Sex? probably 🙂 but what about the woman’s role as ezer kenegdo? Does the ezer role occur only when it’s good? Or is that role God-ordained, whether the woman is pagan or in right-standing? Can the ezer role be for good or bad, depending on the woman’s orientation?
Also seems to put Prov 31 in another light, if you read it from the perspective of a warning for men and not just an admonition/burden for women only (as I was always taught in church). Seems to me, when read that way, it’s for men, even more than women.
A lot more involved here. Some of this is covered in Feinstein’s book (which is outrageously expensive). Some is covered in Guardian Angel. We have a lot more to learn about the influence of culture and history on our thinking and the thinking of those who wrote the material in Leviticus. We will press on with this topic soon.
The difference between adultery and fornication has always been unclear to me but lately I have heard this explanation. Could you confirm?
Adultery is something that adulterates a lawful marriage, e.g. sex with anyone other than one’s spouse.
Fornication is an unlawful sexual union from the start, e.g. casual sex, homosexuality, prostitution, incest or with anyone from outside of the community of Israel.
This is why divorce was an option in this case. Marriages with foreign wives were unlawful unions from the start. Solomon had hundreds of such unions and it ultimately led to the “divorce” of Israel from Judah.
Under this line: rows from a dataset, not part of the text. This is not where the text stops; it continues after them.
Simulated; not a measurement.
{"formula": "Ba2MgPtO6", "space_group": "Fm-3m", "property": "magnetic ground state among collinear orders", "method": {"name": "r²SCAN", "program": "dft", "known_error": "On oxides and halides that come out as metals without a U in our tests, it told rightly whether a magnet has a net moment or is an antiferromagnet in 25 of 44, and gave moments to 32 of 38 that have no magnetic order. Its competing phases and elements may have used any of our builds. Put on one zero, their energies agreed within 0.13 meV per atom in nine of ten, but about one magnetic run in fifty ended in another state."}, "notes": ["The moments are spins alone, and a site's is that within a sphere whose radius is about 0.4 of its atom's shortest bond.", "The values with spin–orbit coupling rest on a further run, with no atom moved and the spins started along c. All the others leave it out.", "Without a U, r²SCAN can turn an insulating oxide or halide with moments into a metal.", "The magnetic orders were compared without spin–orbit coupling, which is strong on Pt, and can change which is lowest.", "r²SCAN can give a metal moments that are too large, or that the real one lacks, and can choose the wrong order."], "caution": "Some of these results are doubtful; see the notes after them.", "values": {"magnetic_order": "ferromagnetic", "kind_of_order_is_decided_in_this_method": true, "net_moment_μB_per_formula_unit": 2.0, "magnetisation_T": 0.18, "site_moments_μB": {"Pt": 0.57, "O": 0.19}, "spin_polarisation_at_fermi_level_percent": -100, "whole_band_gap_of_the_insulating_spin_eV": 2.49, "with_spin_orbit": {"sizes_of_spin_moments_μB": {"Pt": 0.48, "O": 0.16}, "net_spin_moment_μB_per_formula_unit": 1.69}, "without_it_on_the_same_k_points": {"sizes_of_spin_moments_μB": {"Pt": 0.57, "O": 0.19}, "net_spin_moment_μB_per_formula_unit": 2.0}, "list_of_orders": [{"order": "parallel spins", "energy_meV_per_magnetic_atom": 0}, {"order": "spins opposed in 1/4 of the Pt–Pt pairs at 5.72 Å", "energy_meV_per_magnetic_atom": 11.2}, {"order": "spins opposed in half of the Pt–Pt pairs at 5.72 Å", "energy_meV_per_magnetic_atom": 23}, {"order": "spins opposed in 2/3 of the Pt–Pt pairs at 5.72 Å", "energy_meV_per_magnetic_atom": 61}]}, "structure": {"cell": {"a": 8.09}, "sites": [["Ba", "8c", 0.25, 0.25, 0.25], ["Mg", "4a", 0, 0, 0], ["Pt", "4b", 0.5, 0.5, 0.5], ["O", "24e", 0.2579, 0, 0]], "relaxed_in": "r²SCAN", "starting_structure": "a calculated one from the Alexandria database"}, "ground_state": {"method": "r²SCAN", "program": "dft", "energy_above_hull_meV_per_atom": 0}, "notes_on_the_results": {"notes": ["By their coarse meshes of k-points, the list's energies can be several meV off.", "The polarisation is averaged over about 0.1 eV, and is negative since it favours the minority spin.", "This is the lowest state found from nine collinear starts. The list's distances and energies, per Pt, are from rougher runs with fewer k-points, on the structure relaxed from parallel spins. With the two compared states relaxed and with the full k-points, the best other state of short period (spins opposed in half of the pairs at 5.72 Å) lies 35 meV per Pt higher. An order that turns over less often, as with two layers up and two down, or unevenly, as with one spin in four, lies closer to parallel spins, at +19.6 meV per Pt with the full k-points, but isn't counted as the best other state. The list leaves out the state without moments, which lies at +158.", "It is a half-metal, with its gap in the majority spin.", "By the formula's charges, its Pt has four 5d electrons, and in an octahedron spin–orbit coupling usually leaves such an ion with no moment (J = 0). So the real crystal may well have no moments on Pt, and no order of them. In our tests K₂OsBr₆ and Ba₂YIrO₆ kept their moments even with the coupling, though both are really non-magnetic (Warzanowski et al., doi:10.1103/PhysRevB.108.125120, 2023; and Hammerath et al., arXiv:1707.06027, 2017)."]}}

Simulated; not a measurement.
{"formula": "LiAgRhF5", "space_group": "C2/c", "property": "Bader charges", "method": {"name": "r²SCAN, with Bader's analysis of the density", "program": "our DFT code", "known_error": "In our tests on over 100 crystals, our DFT code's and VASP's mean charges of an element differed by 0.01 e in the median, and by about 0.3 e at most, in perchlorates, where our DFT code's match a calculation with all the electrons."}, "notes": ["Sites are numbered by element in the order of the structure's list, and are given only where an element's atoms differ by 0.05 e or more.", "A Bader charge is not an oxidation state: in a salt it's usually smaller, and in an alloy it also counts how the atoms share the space.", "Our own script averages the atoms' charges, and gives any maximum of the density on a bond between two like atoms of a non-metal or metalloid to those atoms.", "The remaining notes are on the crystal's structure and ground state.", "r²SCAN puts Cu's and Ag's filled d levels too high, so such a compound's gap is typically 1 to 2 eV too narrow, and can close."], "values": {"mean_charges_e": {"Li": 0.91, "Ag": 0.82, "Rh": 1.68, "F": -0.68}, "charges_of_unlike_sites_e": {"F1": -0.61, "F2": -0.7, "F3": -0.71}, "mean_basin_volumes_Å3": {"Li": 3.0, "Ag": 19.7, "Rh": 11.9, "F": 13.8}}, "structure": {"cell": {"a": 6.61, "b": 9.335, "c": 7.224, "beta": 111.4}, "sites": [["Li", "4e", 0, 0.3125, 0.25], ["Ag", "4e", 0, 0.65, 0.25], ["Rh", "4a", 0, 0, 0], ["F", "4e", 0, 0.9125, 0.25], ["F", "8f", 0.1146, 0.1894, 0.1139], ["F", "8f", 0.1954, 0.4367, 0.4327]], "relaxed_in": "r²SCAN", "starting_structure": "a calculated one from the Alexandria database"}, "ground_state": {"method": "r²SCAN", "program": "our DFT code", "energy_above_hull_meV_per_atom": 10, "magnetic_order": "none"}, "run_times": {"this_property": ["Our DFT code, r²SCAN single point with Bader charges (16 atoms, 192 k-points): 10 s on 16 vCPUs (Intel Xeon)."]}}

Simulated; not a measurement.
{"formula": "CuNb2S4", "space_group": "P3m1", "property": "magnetic moments under pressure", "method": {"name": "r²SCAN+rVV10, from cells of slightly less and more volume with the shape and atoms relaxed, at 0 K", "program": "dft", "known_error": "In our tests of r²SCAN on three strongly magnetic metals, the net moment's fall with pressure was within 12% of the measured one in two of them, but three times too small in YFe₂, and in 29 crystals whose d ln m/d ln V was 1 or more, another meta-GGA found no magnetic order in half, and typically differed by a factor of two in the rest."}, "notes": ["Its molecules, chains or layers are only weakly bound to one another, so the modulus, and any slope per GPa, is rough."], "caution": "The crystal's structure or ground state is in some doubt; see the notes after the results.", "values": {"log_moment_slope_with_log_volume": null, "hydrostatic_bulk_modulus_GPa": 63.8}, "structure": {"cell": {"a": 3.367, "c": 12.651}, "sites": [["Cu", "1a", 0, 0, 0], ["Nb", "1a", 0, 0, 0.2254], ["Nb", "1b", "1/3", "2/3", 0.7044], ["S", "1a", 0, 0, 0.5852], ["S", "1a", 0, 0, 0.8277], ["S", "1b", "1/3", "2/3", 0.0985], ["S", "1b", "1/3", "2/3", 0.3455]], "relaxed_in": "r²SCAN+rVV10", "starting_structure": "a calculated one from the Materials Project"}, "ground_state": {"method": "r²SCAN+rVV10", "program": "dft", "energy_above_hull_meV_per_atom": 33, "magnetic_order": "ferromagnetic", "kind_of_order_is_decided_in_this_method": false}, "notes_on_the_results": {"notes": ["With 2% less and more volume (steps of 0.02 in ln V), and the shape and atoms relaxed, in the same magnetic order, the pressure changes by +1.46 and −1.09 GPa, which is a bulk modulus of 63.8 GPa. Each 1% of volume changes a by 0.21% and c by 0.59%.", "The moments are too weak for a slope, at 0.024 μB per atom. From the squeezed cell to the stretched one, the integral of the spin density's size is 0.024, 0.024 and 0.025 μB per atom.", "The remaining notes are on the crystal's structure and ground state.", "The crystal lies 33 meV per atom above another structure of this formula, one from our own calculations in space group Cm.", "The magnetic order is undecided, since the lowest states are too close to rank with confidence. DFT often gives a metal weak moments that the real one lacks, so this one's may not be real."]}, "run_times": {"this_property": ["r²SCAN+rVV10 relaxation in a fixed cell, 7 runs (7 atoms, 900 k-points, spin-polarised): from 12 s (1 step) to 46 s (4 steps) on 16 vCPUs (Intel Xeon), summing to 3.8 min."]}}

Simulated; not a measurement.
{"formula": "Zr2ZnP", "space_group": "Amm2", "property": "Bader charges", "method": {"name": "r²SCAN, with Bader's analysis of the density", "program": "our DFT code", "known_error": "In our tests on over 100 crystals, our DFT code's and VASP's mean charges of an element differed by 0.01 e in the median, and by about 0.3 e at most, in perchlorates, where our DFT code's match a calculation with all the electrons."}, "notes": ["A Bader charge is not an oxidation state: in a salt it's usually smaller, and in an alloy it also counts how the atoms share the space.", "Our own script averages the atoms' charges, and gives any maximum of the density on a bond between two like atoms of a non-metal or metalloid to those atoms.", "Electrons between the atoms, as in an electride, count as an atom's unless the density has a maximum there."], "values": {"mean_charges_e": {"Zr": 1.33, "Zn": -0.94, "P": -1.72}, "mean_basin_volumes_Å3": {"Zr": 15.7, "Zn": 17.5, "P": 21.5}}, "structure": {"cell": {"a": 3.743, "b": 3.751, "c": 10.035}, "sites": [["Zr", "2a", 0, 0, 0], ["Zr", "2b", 0.5, 0, 0.2954], ["Zn", "2a", 0, 0, 0.7258], ["P", "2b", 0.5, 0, 0.57]], "relaxed_in": "r²SCAN", "starting_structure": "a calculated one from the Alexandria database"}, "ground_state": {"method": "r²SCAN", "program": "our DFT code", "energy_above_hull_meV_per_atom": 68, "magnetic_order": "none"}, "run_times": {"this_property": ["Our DFT code, r²SCAN single point with Bader charges (4 atoms, 3,240 k-points): 34 s on 4 vCPUs (AMD EPYC)."]}}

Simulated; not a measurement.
{"formula": "CrNiAs", "space_group": "P-62m", "property": "magnetic moments under pressure", "method": {"name": "r²SCAN, from cells of slightly less and more volume with the shape and atoms relaxed, at 0 K", "program": "dft", "known_error": "In our tests of r²SCAN on three strongly magnetic metals, the net moment's fall with pressure was within 12% of the measured one in two of them, but three times too small in YFe₂, and in 29 crystals whose d ln m/d ln V was 1 or more, another meta-GGA found no magnetic order in half, and typically differed by a factor of two in the rest."}, "notes": ["r²SCAN can give V, Cr or Mn moments that are too large, or that the real metal lacks, and may then make it far too soft. In one test, on ten metals in which a third or more of the atoms were of those elements and had at least 1 μB, three bulk moduli were 24 to 43% below the measured ones, and the rest within 18%.", "The remaining notes are on the crystal's structure and ground state.", "r²SCAN can give a metal moments that are too large, or that the real one lacks, and can choose the wrong order.", "r²SCAN's large moments on Cr made several metals' volumes over 5% too large in our tests."], "structure": {"cell": {"a": 6.204, "c": 3.639}, "sites": [["Cr", "3f", 0.4065, 0, 0], ["Ni", "3g", 0.7459, 0, 0.5], ["As", "1a", 0, 0, 0], ["As", "2d", "1/3", "2/3", 0.5]], "relaxed_in": "r²SCAN", "starting_structure": "a measured one from the Crystallography Open Database"}, "values": {"log_moment_slope_with_log_volume": 1.05, "hydrostatic_bulk_modulus_GPa": 138}, "ground_state": {"method": "r²SCAN", "program": "dft", "energy_above_hull_meV_per_atom": 0, "magnetic_order": "ferromagnetic"}, "notes_on_the_results": {"notes": ["With 2% less and more volume (steps of 0.02 in ln V), and the shape and atoms relaxed, in the same magnetic order, the pressure changes by +2.90 and −2.62 GPa, which is a bulk modulus of 138 GPa. Each 1% of volume changes a by 0.31% and c by 0.37%.", "The integral of the spin density's size, which is 1.31 μB per atom, changes by −2.07% when squeezed and by +2.12% when stretched, so d ln m/d ln V is 1.05. The net moment changes by −0.010 and +0.009 μB per formula unit."]}, "run_times": {"this_property": ["r²SCAN relaxation in a fixed cell, 7 runs (9 atoms, 896 k-points, spin-polarised): from 23 s (1 step) to 50 s (2 steps) on 16 vCPUs, summing to 4.1 min."]}}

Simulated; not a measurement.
{"formula": "MnPt2Cu", "space_group": "P4/mmm", "property": "magnetic ground state among collinear orders", "method": {"name": "r²SCAN", "program": "dft", "known_error": "On metals of V to Ni other than oxides and halides in our tests, it told rightly whether a magnet has a net moment or is an antiferromagnet in 82 of 96, made strong magnets' net moments 14% too large on average, and gave moments to 13 of 22 that have no magnetic order. Its competing phases and elements may have used any of our builds. Put on one zero, their energies agreed within 0.13 meV per atom in nine of ten, but about one magnetic run in fifty ended in another state."}, "notes": ["The moments are spins alone, and a site's is that within a sphere whose radius is about 0.4 of its atom's shortest bond.", "The values with spin–orbit coupling rest on a further run, with no atom moved and the spins started along c. All the others leave it out.", "Plain r²SCAN's moments in the antiferromagnetic metals that we tested were about right where the measured ones are large, but 1 to 2 μB too high where those are about 2 μB or less. Plain r²SCAN also gives moments, small or large, to many metals that have no magnetic order."], "caution": "Some of these results are doubtful; see the notes after them.", "structure": {"cell": {"a": 2.812, "c": 7.107}, "sites": [["Mn", "1a", 0, 0, 0], ["Pt", "2h", 0.5, 0.5, 0.2561], ["Cu", "1b", 0, 0, 0.5]], "relaxed_in": "r²SCAN", "starting_structure": "a calculated one from the Alexandria database"}, "values": {"magnetic_order": "antiferromagnetic", "kind_of_order_is_decided_in_this_method": true, "net_moment_μB_per_formula_unit": 0.0, "site_moments_μB": {"Mn": [3.98, -3.98]}, "with_spin_orbit": {"sizes_of_spin_moments_μB": {"Mn": 3.95}}, "without_it_on_the_same_k_points": {"sizes_of_spin_moments_μB": {"Mn": 3.97}}, "list_of_orders": [{"order": "the ground state's order (spins opposed in all of the Mn–Mn pairs at 2.81 Å and all at 7.11 Å)", "energy_meV_per_magnetic_atom": -161}, {"order": "spins opposed in all of the Mn–Mn pairs at 2.81 Å and none at 7.11 Å", "energy_meV_per_magnetic_atom": -154}, {"order": "spins opposed in half of the Mn–Mn pairs at 2.81 Å and all at 7.11 Å", "energy_meV_per_magnetic_atom": -72}, {"order": "spins opposed in none of the Mn–Mn pairs at 2.81 Å and all at 7.11 Å", "energy_meV_per_magnetic_atom": -27}, {"order": "parallel spins", "energy_meV_per_magnetic_atom": 0}]}, "ground_state": {"method": "r²SCAN", "program": "dft", "energy_above_hull_meV_per_atom": 22}, "notes_on_the_results": {"notes": ["By their coarse meshes of k-points, the list's energies can be several meV off.", "The crystal's relaxation moved far from the starting structure.", "The crystal lies 22 meV per atom above another structure of this formula, one from OQMD in space group P4/mmm too but with its atoms arranged differently.", "Spins are opposed in all of the Mn–Mn pairs at 2.81 Å and in none at 3.98 Å. The spins form alternating (111) layers, 1.9 Å apart.", "This is the lowest state found from 16 collinear starts. The list's distances and energies, per Mn, are from rougher runs with fewer k-points, on one structure close to the final one. With the two compared states relaxed and with the full k-points, this state lies 135 meV per Mn below parallel spins."]}}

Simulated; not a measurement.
{"formula": "PbFeP2O7", "space_group": "P2_1/c", "property": "Bader charges", "method": {"name": "r²SCAN+U (U = 2.5 eV on Fe), with Bader's analysis of the density", "program": "our DFT code", "known_error": "In our tests on over 100 crystals, our DFT code's and VASP's mean charges of an element differed by 0.01 e in the median, and by about 0.3 e at most, in perchlorates, where our DFT code's match a calculation with all the electrons."}, "notes": ["Sites are numbered by element in the order of the structure's list, and are given only where an element's atoms differ by 0.05 e or more.", "A Bader charge is not an oxidation state: in a salt it's usually smaller, and in an alloy it also counts how the atoms share the space.", "Our own script averages the atoms' charges, and gives any maximum of the density on a bond between two like atoms of a non-metal or metalloid to those atoms.", "The values leave out spin–orbit coupling.", "The remaining notes are on the crystal's structure and ground state.", "In our tests on oxides, the gap in r²SCAN with a U missed measured ones by 0.5 eV on average, and was about as often too wide as too narrow.", "With spin–orbit coupling a gap in r²SCAN+U is usually too narrow, so it needn't be nearer the real one than the gap without.", "r²SCAN+U can choose the wrong magnetic order, or give one to a crystal that really has none."], "caution": "The crystal's structure or ground state is in some doubt; see the notes after the results.", "values": {"mean_charges_e": {"Pb": 1.57, "Fe": 1.53, "P": 3.87, "O": -1.55}, "charges_of_unlike_sites_e": {"O1": -1.54, "O2": -1.54, "O3": -1.61, "O4": -1.53, "O5": -1.54, "O6": -1.54, "O7": -1.55}, "mean_basin_volumes_Å3": {"Pb": 21.0, "Fe": 10.9, "P": 2.8, "O": 15.2}}, "structure": {"cell": {"a": 5.405, "b": 8.323, "c": 13.858, "beta": 112.07}, "sites": [["Pb", "4e", 0.0654, 0.1745, 0.2788], ["Fe", "4e", 0.4272, 0.1488, 0.6059], ["P", "4e", 0.2013, 0.6997, 0.0176], ["P", "4e", 0.413, 0.5384, 0.6629], ["O", "4e", 0.0688, 0.1708, 0.4747], ["O", "4e", 0.2015, 0.6855, 0.908], ["O", "4e", 0.2809, 0.6157, 0.5489], ["O", "4e", 0.2875, 0.0637, 0.7997], ["O", "4e", 0.2908, 0.621, 0.7331], ["O", "4e", 0.3335, 0.1376, 0.1509], ["O", "4e", 0.4203, 0.5968, 0.0963]], "relaxed_in": "r²SCAN+U (U = 2.5 eV on Fe)", "starting_structure": "a calculated one from the Materials Project"}, "ground_state": {"method": "r²SCAN+U", "program": "our DFT code", "energy_above_hull_meV_per_atom": 0, "magnetic_order": "antiferromagnetic"}, "notes_on_the_results": {"notes": ["The remaining notes are on the crystal's structure and ground state.", "The ground state's band edges weren't searched for again with spin–orbit coupling, so its gap with that may be too wide."]}, "run_times": {"this_property": ["Our DFT code, r²SCAN+U single point with Bader charges (44 atoms, 72 k-points, spin-polarised): 3.8 min on 16 vCPUs (AMD EPYC)."]}}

Fornication was a very serious issue leading to destruction.
I think your differentiation of adultery and fornication is spot on for all the associations that are taboo in Lev 18, but how do we reconcile that with women like Ruth and Rahab, if the problem is joining with someone from outside of the community of Israel? And what about Torah’s provision for the captive woman to marry into Israel? So it can’t just be that someone is not part of the community. I think the real issue is the woman’s heart. If she has started on the path of obedience to God, perhaps she becomes as one of the community and is then acceptable for marriage.
Yes, Rahab and Ruth, but they aren’t the only oddities. There are more. As we may see.
I think Ruth and Rahab are Y-H’s examples of how He works even in non-Torah hearts. He created all-not just Jews. He knows the hearts of all his creations and we need to learn to be alright with NOT knowing all the details of how He works.
I know, I know, easier said than done. Just keep walking/learning with ears to hear and eyes to see. Y-H will not disappoint us.
This is the simple faith of a child-not immature but simple.
Religion so complicates these things. sigh
He is still the God of miracles if we can simply believe that.
I have been meeting a lot of new people here in the Mid-West Bible Belt. Y-H has been preparing me for such a time as this. Funny how the things I hear come out of the mouths of religious church goers do not demonstrate a selfless compassion towards others. It is all about the church one goes to and the fact that one does go!
Why do I need to go to church for that? Completely rhetorical but valid.
Not all are as I mentioned above. I have met some wonderful people that we have a fledgling community started with. I look forward every day to what Y-H may have for me. I just never know but I do know that I am learning to trust Him with everything. Quite the journey for an original non-Torah person like me-at least to begin the journey.
Shalom Jordan, I can’t agree more with your observations-“Every group eats the weak among them. There is pride and self-promotion in all these circles, and very little humbleness.” Humility is so lacking amongst many such circles, more so from the top, the “leaders”, act in very unloving ways.
Yes, the Jewish community is a very close community, more like a big family.